Bookmark and Share

Notice: On April 23, 2014, Statalist moved from an email list to a forum, based at statalist.org.


[Date Prev][Date Next][Thread Prev][Thread Next][Date Index][Thread Index]

Re: st: Re: Fill Missing values at the End


From   David Hoaglin <[email protected]>
To   [email protected]
Subject   Re: st: Re: Fill Missing values at the End
Date   Thu, 9 Jan 2014 07:30:19 -0500

Dear Sadia,

If I have the right thread, one of your earlier postings, stating the
problem, is the one that I have copied (in part) below.

Filling in those missing observations is a form of imputation. In
extrapolating, using a rate of growth estimated from the available
data, you are making a strong assumption.  Many people would not be
comfortable with such a strong assumption.

After filling in those observations, will you analyze the completed
data as panel data?  If so, you face difficulties.  One of them is
that, because the imputed observations are not actual observations,
they do not vary as actual data would, and hence estimates of standard
errors will be biased downward.  In effect, you will be fooling
yourself about the number of observations you have.  Another potential
problem is bias, introduced by the extrapolation model.

An extensive literature discusses the challenges of missing data and a
variety of approaches for dealing with them.  One approach, which you
may want to consider, is multiple imputation (mi).  Stata has flexible
and nicely designed commands for mi.

David Hoaglin

[I copied the text below from an earlier posting.]

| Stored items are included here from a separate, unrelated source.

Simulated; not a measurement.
{"formula": "MnInPuCl6", "space_group": "P-31c", "property": "refractive index and optical absorption", "method": {"name": "r²SCAN+U+rVV10 by independent particles, moved to HSE06's gap, without excitons, local fields, phonons or spin–orbit coupling", "program": "dft", "known_error": "We have no test on magnets, and in our tests on 54 other crystals with direct gaps over 1.2 eV, it missed the refractive index measured below the gap by 3% on average."}, "notes": ["Spin–orbit coupling, which is left out, splits a partly filled f shell, and may change the gap and this spectrum markedly.", "The onsets share the error of HSE06's gap. We have no test on such magnets, and in our tests on four magnetic dioxides of actinides HSE06 missed the measured gap by 0.3 eV on average.", "The remaining notes are on the crystal's structure and ground state.", "A partly filled 5f shell has several states in r²SCAN, and a calculation can end in one that is up to 0.1 eV per atom above the lowest, with another gap and another ranking of the magnetic orders.", "r²SCAN puts the filled 5f levels of plutonium too high and the empty ones too low, so the real gap may be much wider than r²SCAN's, as it was by 1.5 to 2 eV in our tests of three dioxides.", "With spin–orbit coupling a gap in r²SCAN+U+rVV10 is usually too narrow, so it needn't be nearer the real one than the gap without.", "r²SCAN+U+rVV10 can choose the wrong magnetic order, or give one to a crystal that really has none."], "caution": "Some of these results are doubtful; see the notes after them.", "structure": {"cell": {"a": 6.888, "c": 13.101}, "sites": [["Mn", "2c", "1/3", "2/3", 0.25], ["In", "2b", 0, 0, 0], ["Pu", "2d", "2/3", "1/3", 0.25], ["Cl", "12i", 0.0199, 0.3812, 0.1367]], "relaxed_in": "r²SCAN+U+rVV10 (U = 1.7 eV on Mn)", "starting_structure": "a calculated one from the Alexandria database"}, "values": {"refractive_index_at_long_wavelengths": 1.78, "electronic_permittivity": 3.18, "refractive_index_at_589_nm": 1.82, "refractive_index_at_589_nm_by_polarisation": {"across c": 1.83, "along c": 1.8}, "birefringence_at_long_wavelengths": 0.022, "birefringence_at_589_nm": 0.023, "abbe_number": 32, "onset_of_direct_absorption_at_1_per_μm_eV": 3.9, "onset_above_band_gap_eV": 0.74, "onset_of_direct_absorption_at_10_per_μm_eV": 5.76, "direct_absorption_at_589_nm_per_μm": 0, "efficiency_of_an_ideal_solar_cell_0.5_μm_thick_by_direct_absorption_percent": 0.5}, "ground_state": {"method": "r²SCAN+U+rVV10", "program": "dft", "energy_above_hull_meV_per_atom": 63, "magnetic_order": "antiferromagnetic"}, "notes_on_the_results": {"notes": ["Every transition is moved up by 2.04 eV, which makes the least direct gap 3.16 eV, as in HSE06. That is also its band gap, to within 0.02 eV.", "The transition across r²SCAN+U+rVV10's least direct gap is forbidden or nearly so: its Kane energy 2|p|²/m is under 0.01 eV. No transition at that point up to 3.0 eV higher has a mean Kane energy of 1 eV.", "Direct absorption that is under 1 per μm, but can still matter in a thick piece, begins at the least direct gap of 3.16 eV.", "Some polarisation reaches 1 per μm at 3.34 eV, but from 3.38 to 3.83 eV none does, and only at 4.01 eV do they all. By axis, it is first reached at 3.91 eV across c and 3.88 eV along c. In between, the strongest absorption falls back to 0.00 per μm, at 3.70 eV.", "Up to 10 eV, the mean ε₂, smoothed by 0.1 eV, has peaks of 0.26 at 4.1 eV, 3.0 at 6.7 eV and 3.8 at 8.8 eV.", "Sunlight (AM1.5G) offers 1.2 mA/cm² above the band gap of 3.15 eV, of which a film 500 nm thick on a mirror, with no reflection at its front, absorbs 0.2. With only the radiative loss of a perfect absorber with that gap, a film's efficiency would be 0.5%. That is as uncertain as the absorption near the edge.", "The shift exceeds the gap that it corrects, so the strength of the absorption near the edge is uncertain. Where that absorption is strong, the index is uncertain too, even at long wavelengths. In a magnet one shift for all transitions is crude, and those within an ion's own shell, which colour many such crystals, are missing. Its magnetic order, with its orbitals, has less symmetry than the given structure, and so adds to any difference between polarisations. Domains, or warmth, would average that part out. With Pu, spin–orbit coupling could lower the edge by anything from almost nothing to about 1.2 eV, and no value from this spectrum is corrected for that. If p, d or f levels of Pu form a band edge, spin–orbit coupling mixes them, which can brighten a weak or forbidden transition, though not one that parity forbids, and can shrink the spread between polarisations. r²SCAN+U+rVV10 misplaces the f levels of Pu, so the transitions from or to them are unreliable.", "The order of its spins splits polarisations that the given structure makes alike, so the spread of the onsets is unsure, and the birefringence may owe something to that order.", "A weaker band lies below the main absorption, and the onset at 1 per μm may be either's.", "The remaining notes are on the crystal's structure and ground state.", "The ground state's moments on plutonium are the spins alone, without the orbital moments that spin–orbit coupling brings. The real moments on plutonium, and their order, may be quite different, or they may vanish.", "In its magnetic order, a distortion strains the crystal by up to 0.3% and shifts atoms by up to 0.03 Å, which is averaged out in the structure that is given.", "The ground state's band edges weren't searched for again with spin–orbit coupling, so its gap with that may be too wide."]}, "run_times": {"this_property": ["HSE06 single point with band energies, 2 runs (36 atoms, 6 k-points, bands at 6 k-points, spin-polarised): 26 to 29 min each on 32 vCPUs (Intel Xeon).", "PBEsol+U single point, 2 runs (36 atoms, 4 k-points, spin-polarised): 30 to 80 s each on 4 vCPUs (AMD EPYC).", "PBEsol+U search for the lowest filling of the orbitals (36 atoms, 4 k-points, spin-polarised, light settings): 2.8 min on 16 vCPUs (Intel Xeon).", "r²SCAN+U+rVV10 single point with independent-particle optics (36 atoms, 54 k-points, 256 empty bands, k·p interpolation between the k-points, spin-polarised): 80 min on 32 vCPUs (Intel Xeon).", "r²SCAN+U+rVV10 single point with independent-particle optics (36 atoms, 54 k-points, 1 k-point for the optics, 124 empty bands, spin-polarised): 5.5 min on 16 vCPUs (Intel Xeon).", "Together these used 74 vCPU-hours."]}}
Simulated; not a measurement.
{"formula": "Cu3VSe4", "space_group": "P-43m", "property": "point defect", "of": {"defect": "As on Se's site"}, "method": {"name": "r²SCAN supercell at one k-point, searched from several starting structures in PBEsol, corrected for its size, and set against HSE06's band edges", "program": "VASP 6.6.1, with our DFT code for the band edges and the permittivity, and pydefect 0.10.1 for the correction", "known_error": "Twenty-four acceptors' levels were 0.26 eV from measured ones on average, and mostly too deep; formation energies were 0.5 eV off for Schottky and Frenkel pairs, nearly all in halides, and a like calculation of neutral oxygen vacancies was 0.8 eV off."}, "notes": ["Charges from +1 to −1 were calculated, in a supercell of 48 atoms whose images lie 9.7 Å apart. There, at one mean-value k-point, away from Γ, VASP relaxed nine defect structures with PBEsol, and then, with r²SCAN, the best at each charge that the defect held. A relaxation stops, often at its first step in the second functional, once it is predicted to gain under 4 meV more in the first or 8 meV in the second, and that gain is counted. One that runs out of steps may have up to 50 meV left. The size correction (after Kumagai and Oba) uses a static permittivity of 8.1.", "Each charge's spin was chosen at a k-point that splits degenerate levels, and in PBEsol unless another came close there, so a higher one may be the true one. Only the nearest neighbours are listed, so longer bonds may be left out.", "The remaining notes are on the crystal's structure and ground state.", "r²SCAN puts Cu's and Ag's filled d levels too high, so such a compound's gap is typically 0.6 to 1.1 eV too narrow, and can close."], "caution": "Some of these results are doubtful; see the notes after them.", "values": {"host_band_gap_eV": 1.73, "stable_charges": [0, -1], "further_charges_may_be_stable": true, "transition_levels": [{"charges": "0/-1", "above_valence_band_eV": 0.31, "below_conduction_band_eV": 1.42}], "formation_energy_with_fermi_level_at_valence_band_top_eV": {"0": 1.17, "-1": 1.49}, "formation_energy_with_fermi_level_in_mid_gap_eV": 0.62, "growth_for_these_energies": {"favours_the_defect": "most", "chemical_potentials_from_elements_at_0_K_eV": {"As": -0.01, "Se": -0.81}, "in_equilibrium_with": ["elemental Cu", "solid CuAs₁₀ (structure by analogy)", "solid V₃Se₄ from the Materials Project"]}, "unpaired_electrons": {"0": 1, "-1": 0}}, "structure": {"cell": {"a": 5.582}, "sites": [["Cu", "3c", 0, 0.5, 0.5], ["V", "1b", 0.5, 0.5, 0.5], ["Se", "4e", 0.2573, 0.2573, 0.2573]], "relaxed_in": "r²SCAN", "starting_structure": "a calculated one from the Materials Project"}, "ground_state": {"method": "r²SCAN", "program": "our DFT code", "energy_above_hull_meV_per_atom": 0, "magnetic_order": "none"}, "notes_on_the_results": {"notes": ["Aligned by the mean electrostatic potential, HSE06's valence-band top lies 0.46 eV below r²SCAN's, and its conduction-band bottom 0.27 eV above r²SCAN's, whose gap is 0.99 eV with the supercell's settings. Unless it is said below, a deep level stays put while those edges move, so its depth changes by that edge's shift.", "At a charge of +1 and 0 the hole has a wide orbital made of the band's own states, so that hole's energy is counted from the valence-band top, and moves with it from r²SCAN to HSE06. It isn't clear whether one of its orbitals shifts with a band edge from r²SCAN to HSE06, which leaves its donor level (between 1.43 and 1.73 eV below the conduction-band bottom) unsettled.", "At a charge of −1, it has 1 V at 2.35 Å and 3 Cu at 2.37 Å, where Se had 1 V at 2.35 Å and 3 Cu at 2.39 Å. At a charge of 0, with one unpaired electron and 36% of the atoms' spin on one As, two Cu and two Se, it has 3 Cu at 2.35 to 2.40 Å and 1 V at 2.36 Å, where Se had 1 V at 2.35 Å and 3 Cu at 2.39 Å. At a charge of +1, with two unpaired electrons and 34% of the atoms' spin on one As, three Cu and one Se, it has 1 V at 2.36 Å and 3 Cu at 2.38 Å, where Se had 1 V at 2.35 Å and 3 Cu at 2.39 Å.", "The following capture's numbers are only for information, and aren't settled, since a carrier has a wide orbital, which so small a cell confines. At a charge of 0 the defect can capture an electron from the conduction-band bottom, which frees 1.42 eV. The atoms then move, by 1.0 amu^½ Å in mass-weighted distance, and give 0.04 eV to phonons, so the emission peaks at 1.38 eV. They relax too little within the cell for the phonons' energy to be told from noise, but by a classical estimate the band is 0.11 eV wide at half its height at 300 K. As it came, that energy is 27 meV, for a Huang–Rhys factor of 1.6, which is only for information. The two states' parabolas cross 10.9 eV up, which is the classical barrier to capture without light. Any error in HSE06's gap passes into these energies.", "The energy at a charge of +1 turns on whether one of its orbitals shifts with a band edge from r²SCAN to HSE06, so neither that nor its levels are settled. Whether a charge more positive than 0 is stable isn't known, since that turns on an energy that this method can't give.", "These numbers aren't settled, and are only for information. With the Fermi level at the valence-band top, the formation energy came out at 0.87 eV at a charge of +1. Counted from the valence-band top, the runs put the level (+1/0) at 0.30 eV.", "With the Fermi level less than 0.25 eV below the conduction-band bottom its energy is below zero, so it would form until it had pushed the Fermi level back."]}, "run_times": {"this_property": ["Our DFT code, r²SCAN single point (8 atoms, 54 k-points): 7 s on 4 vCPUs (AMD EPYC).", "Our DFT code, HSE06 single point with band energies (8 atoms, 5×5×5 k-mesh, bands at 4 k-points): 63 s on 16 vCPUs (AMD EPYC).", "Our DFT code, r²SCAN single point with band energies (8 atoms, 108 k-points, bands at 4 k-points): 13 s on 4 vCPUs (Intel Xeon).", "Our DFT code, r²SCAN DFPT Γ-point phonons, permittivity and Born charges with their ground state (8 atoms, 128 k-points, further k-points of its own for the field's response): 59 s on 4 vCPUs (AMD EPYC 9R45).", "pydefect, finite-size charge corrections, 12 runs: 2 to 4 s each on 4 vCPUs, summing to 33 s.", "Its runs, timed or not, include those on the perfect crystal, and any on an element, but not those behind its hull of competing phases."]}}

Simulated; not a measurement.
{"formula": "SrGa2Se4", "space_group": "Cccm", "property": "lattice thermal conductivity", "of": {"temperature_K": 600}, "method": {"name": "the phonons' Boltzmann equation with three-phonon, four-phonon and isotope scattering, and wave-like tunnelling between branches, on forces from r²SCAN+rVV10", "program": "The DFT code, phono3py 4.13 and FourPhonon 1.3, with our own scripts for the force constants", "known_error": "In our test of r²SCAN near 300 K on 44 crystals that are bonded in three dimensions, it lay typically 13% above single crystals' measured values and 50% above polycrystals', and one in ten was off by a factor of 2."}, "notes": ["The crystal is taken as perfectly ordered, and any mixing of its elements on one kind of site, as in a solid solution, would usually lower the conductivity, and greatly if their masses differ widely.", "The conductivity is a mean over directions, for the perfect lattice as it is at 0 K, whether or not that survives to this temperature.", "The force constants were fitted to the forces in 100 randomly displaced supercells, with Born charges found by perturbation theory with r²SCAN.", "The strongest bonds set the cubic forces' share, which says little of a loosely held atom.", "The carriers' medians are weighted by the heat that each mode carries, and that of the free path needn't be the product of the other two. These medians follow whichever modes still carry the heat, so more scattering can raise them.", "The carriers' speed along a direction is only its part that way, and the figures that name no direction are of the mean.", "Branches are counted from the lowest at each wavevector.", "The phonons' mesh has 550 wavevectors, and a listed mode's share of the heat is that of all its equivalent wavevectors together. The modes nearest Γ also stand for the longer waves that the mesh misses, so their shares, and those of the lowest frequencies, depend on the mesh.", "Tunnelling between branches is in the conductivity, and is left out of the shares of the heat and of the medians.", "The grains' walls are taken to scatter every phonon. The values by axis within one grain have the bulk crystal's tunnelling.", "An element's sites are numbered in the order in which the structure lists them.", "Wavevectors q are in the reciprocal axes of the conventional cell.", "The remaining notes are on the crystal's structure and ground state.", "The gap in r²SCAN+rVV10 is typically 20 to 30% too narrow, by our tests."], "caution": "The crystal's structure or ground state is in some doubt; see the notes after the results.", "structure": {"cell": {"a": 6.26, "b": 10.871, "c": 10.921}, "sites": [["Sr", "4a", 0, 0, 0.25], ["Ga", "8l", 0.0013, 0.2605, 0], ["Se", "8k", 0.25, 0.25, 0.1693], ["Se", "8l", 0.2352, 0.9189, 0]], "relaxed_in": "r²SCAN+rVV10", "starting_structure": "a calculated one from the Materials Project"}, "values": {"conductivity_W_per_m_K": 1.4, "conductivity_by_axis_W_per_m_K": {"a": 2.1, "b": 1.0, "c": 1.0}, "isotopically_pure_conductivity_W_per_m_K": 1.4, "conductivity_in_100_nm_grains_W_per_m_K": 1.1, "conductivity_by_axis_within_one_100_nm_grain_W_per_m_K": {"a": 1.6, "b": 0.87, "c": 0.81}, "frequency_below_which_heat_is_carried_in_100_nm_grains_cm-1": {"50%": 46, "90%": 132}, "percent_of_heat_by_the_lowest_three_branches_in_100_nm_grains": 56, "lattice_thermal_diffusivity_mm2_per_s": 0.89, "isochoric_heat_capacity_MJ_per_m3_K": 1.54, "heat_carriers": {"median_free_path_nm": 13, "median_speed_km_per_s": 1.9, "median_lifetime_ps": 6.6, "percent_of_heat_capacity_that_carries_half_the_heat": 1.3}, "heat_carriers_along_the_best_direction": {"median_speed_km_per_s": 1.5, "median_lifetime_ps": 5.8, "percent_of_heat_capacity_that_carries_half_the_heat": 1.1}, "heat_carriers_along_the_worst_direction": {"median_speed_km_per_s": 1.4, "median_lifetime_ps": 7.9, "percent_of_heat_capacity_that_carries_half_the_heat": 0.48}, "frequency_below_which_heat_is_carried_cm-1": {"50%": 39, "90%": 116}, "percent_of_heat_by_frequency_cm-1": {"0 to 20": 13, "20 to 40": 37, "40 to 60": 22, "60 to 80": 8, "80 to 100": 6, "100 to 120": 4, "120 to 140": 2, "140 to 160": 1, "160 to 180": 0, "180 to 200": 1, "over 200": 5}, "percent_of_heat_by_branch": {"1": 17, "2": 24, "3": 23, "4": 5, "5": 5, "6": 2, "7 to 42": 25}, "modes_that_carry_the_most_heat": [{"branch": 3, "at": "q = (1/11, 0, 0)", "equivalent_wavevectors": 2, "frequency_cm-1": 22, "speed_km_per_s": 4.4, "lifetime_ps": 62, "percent_of_heat": 5.8}, {"branch": 3, "at": "q = (1/11, 0, 1/5)", "equivalent_wavevectors": 4, "frequency_cm-1": 29, "speed_km_per_s": 3.6, "lifetime_ps": 18, "percent_of_heat": 2.5}, {"branch": 2, "at": "q = (1/11, 1/5, 0)", "equivalent_wavevectors": 4, "frequency_cm-1": 18, "speed_km_per_s": 2.3, "lifetime_ps": 37, "percent_of_heat": 2.0}, {"branch": 2, "at": "q = (1/11, 0, 1/5)", "equivalent_wavevectors": 4, "frequency_cm-1": 19, "speed_km_per_s": 2.3, "lifetime_ps": 34, "percent_of_heat": 1.9}, {"branch": 3, "at": "q = (1/11, 1/5, 0)", "equivalent_wavevectors": 4, "frequency_cm-1": 30, "speed_km_per_s": 3.8, "lifetime_ps": 13, "percent_of_heat": 1.9}, {"branch": 3, "at": "q = (1/11, 1/5, 1/5)", "equivalent_wavevectors": 8, "frequency_cm-1": 35, "speed_km_per_s": 3.4, "lifetime_ps": 8.3, "percent_of_heat": 1.9}, {"branch": 1, "at": "q = (1/11, 0, 0)", "equivalent_wavevectors": 2, "frequency_cm-1": 10, "speed_km_per_s": 2.0, "lifetime_ps": 89, "percent_of_heat": 1.7}, {"branch": 2, "at": "q = (1/11, 1/5, 1/5)", "equivalent_wavevectors": 8, "frequency_cm-1": 22, "speed_km_per_s": 2.2, "lifetime_ps": 18, "percent_of_heat": 1.7}], "heat_capacity_weighted_anharmonic_linewidth_percent_of_frequency": 3.3, "cubic_forces_at_classical_thermal_displacements_percent_of_harmonic": 26, "four_phonon_percent_of_heat_carrying_phonons_scattering": 13, "tunnelling_percent_of_conductivity": 11}, "ground_state": {"method": "r²SCAN+rVV10", "program": "dft", "energy_above_hull_meV_per_atom": 5, "magnetic_order": "none"}, "notes_on_the_results": {"notes": ["The conductivity would be 14% higher without four-phonon scattering, and unchanged in the relaxation-time approximation.", "Our own correction for the longest sound waves, which phono3py's mesh samples poorly, gives 10% of the conductivity.", "Tunnelling isn't calculated again for the mean values without four-phonon scattering, with one isotope of each element and in grains, but is held at 0.15 W/(m K).", "By the fitted force constants, the lowest optical mode at Γ is 47 cm⁻¹, moving the atoms mostly along b, with 67% of its kinetic energy on Se (42% on Se2 and 26% on Se1) and 32% on Ga; and the lowest mode of the waves that double the cell, at q = (0, 0, 1/2), is 27 cm⁻¹, moving the atoms mostly along b, with 60% of its kinetic energy on Se (30% on Se2 and 30% on Se1), 26% on Ga and 14% on Sr. Under 40 cm⁻¹ the fit can be off by tens of cm⁻¹, and can hide a weak instability.", "A separate calculation of its harmonic spectrum, by frozen waves, found no imaginary mode at its own wavevectors.", "The remaining notes are on the crystal's structure and ground state.", "The crystal lies 5 meV per atom above another structure of this formula, one from OQMD in space group Fddd."]}, "run_times": {"this_property": ["Drawing of randomly displaced supercells: 1 s on 4 vCPUs (AMD EPYC).", "r²SCAN+rVV10 single point, 104 runs: from 12 s (42 atoms, 6 k-points) to 59 s (70 atoms, 12 k-points) on 16 vCPUs (AMD EPYC), summing to 41 min.", "r²SCAN DFPT permittivity and Born charges with their ground state (14 atoms, 48 k-points, further k-points of its own for the field's response): 44 s on 16 vCPUs (AMD EPYC).", "phono3py and FourPhonon, phonon Boltzmann transport with three-phonon scattering and randomly sampled four-phonon processes, after a fit of force constants to given forces (14 atoms, 550 three-phonon q-points): 4.5 min on 16 vCPUs (Intel Xeon).", "Together these used 12 vCPU-hours."]}}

I have working on Panel data. For some of the individuals starting and
ending values are missing. I have to fill these values by first
calculating the growth of the known five values.

Like for the individual Aqueela values for the year 1996 – 2000 are
missing. I will first calculate the growth rate of values from
1991-1995. The growth rate is 1.05%.now the value in 1996 = value in
1995*(1+growth rate).

And value in 1997= value in 1996 * (1+growth rate).

And so on.

For the second individual starting values are missing from 1990-1994.
First I will have to find the r=growth rate of values from 1995-1999.
Than the value in 1994 =value in 1995/(1+ growth rate) and

value in 1995 =value in 1996/(1+ growth rate) and so on.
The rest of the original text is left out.